What you are asked to do
Each entry should be written out once more, exactly as given below.

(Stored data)
··········

Orthorhombic CeNi4Pb from first principles

CeNi4Pb was built from CeNi4Si (Cmmm) by replacing Si by Pb.

Method
GPAW relaxed the cell in PBE, with GPAW's PBE PAW data sets, plane waves to 600 eV, Gaussian smearing of 0.1 eV. That geometry also served for rSCAN (VASP). A copy was also relaxed with the machine-learned potential MACE-MPA-0.

Computing times, on virtual CPUs of a shared server
Method | k-points | One run
PBE (GPAW) | 8×8×9 | 3.3 min on 8 CPUs
rSCAN (VASP) | 8×8×9 | not given
MACE-MPA-0 | n/a | under 1 s on 1 CPU
One run is the wall time to compute the 6-atom cell from scratch, at fixed geometry with those k-points, plus any analysis of its bands, orbitals and charges, which differs between methods.

The density of states is a broadened average over interpolated bands, and can be 20% or more from the value at the Fermi level itself. The orbitals' densities at the program's own Fermi level add up to more than the PBE density of states. Two such values in three are over 10% too low, and some by half. The properties listed below are for a state with no moment on Ni.

Structure
The crystal is orthorhombic (Cmmm). Its primitive cell in extended XYZ format, in Å:
6
Lattice="5.1958 -0.2115 0 -2.4815 4.5698 0 0 0 4.2093" pbc="T T T"
Pb 1.357 2.179 2.105
Ni -0.227 3.166 0
Ni 2.941 1.193 0
Ni 2.598 -0.106 2.105
Ni -1.241 2.285 2.105
Ce 0 0 0

Stability
At 0 K, MACE-MPA-0 finds no imaginary vibration in a supercell of 48 atoms.

Properties
Method | Formation energy (eV/atom) | Volume per atom (Å³) | Bulk modulus (GPa) | Density of states at E_F (states/eV per atom)
PBE | −0.214 | 16.29 | n/a | 1.57
MACE-MPA-0 | −0.178 | 16.23 | 106 | n/a
rSCAN | n/a | n/a | n/a | 1.41

It has no band gap in PBE, and the states at the Fermi level are mainly Ce f and Ni d.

··········

Response area
Orthorhombic CeNi4Pb from first principles

CeNi4Pb was built from CeNi4Si (Cmmm) by replacing Si by Pb.

Method
GPAW relaxed the cell in PBE, with GPAW's PBE PAW data sets, plane waves to 600 eV, Gaussian smearing of 0.1 eV. That geometry also served for rSCAN (VASP). A copy was also relaxed with the machine-learned potential MACE-MPA-0.

Computing times, on virtual CPUs of a shared server
Method | k-points | One run
PBE (GPAW) | 8×8×9 | 3.3 min on 8 CPUs
rSCAN (VASP) | 8×8×9 | not given
MACE-MPA-0 | n/a | under 1 s on 1 CPU
One run is the wall time to compute the 6-atom cell from scratch, at fixed geometry with those k-points, plus any analysis of its bands, orbitals and charges, which differs between methods.

The density of states is a broadened average over interpolated bands, and can be 20% or more from the value at the Fermi level itself. The orbitals' densities at the program's own Fermi level add up to more than the PBE density of states. Two such values in three are over 10% too low, and some by half. The properties listed below are for a state with no moment on Ni.

Structure
The crystal is orthorhombic (Cmmm). Its primitive cell in extended XYZ format, in Å:
6
Lattice="5.1958 -0.2115 0 -2.4815 4.5698 0 0 0 4.2093" pbc="T T T"
Pb 1.357 2.179 2.105
Ni -0.227 3.166 0
Ni 2.941 1.193 0
Ni 2.598 -0.106 2.105
Ni -1.241 2.285 2.105
Ce 0 0 0

Stability
At 0 K, MACE-MPA-0 finds no imaginary vibration in a supercell of 48 atoms.

Properties
Method | Formation energy (eV/atom) | Volume per atom (Å³) | Bulk modulus (GPa) | Density of states at E_F (states/eV per atom)
PBE | −0.214 | 16.29 | n/a | 1.57
MACE-MPA-0 | −0.178 | 16.23 | 106 | n/a
rSCAN | n/a | n/a | n/a | 1.41

It has no band gap in PBE, and the states at the Fermi level are mainly Ce f and Ni d.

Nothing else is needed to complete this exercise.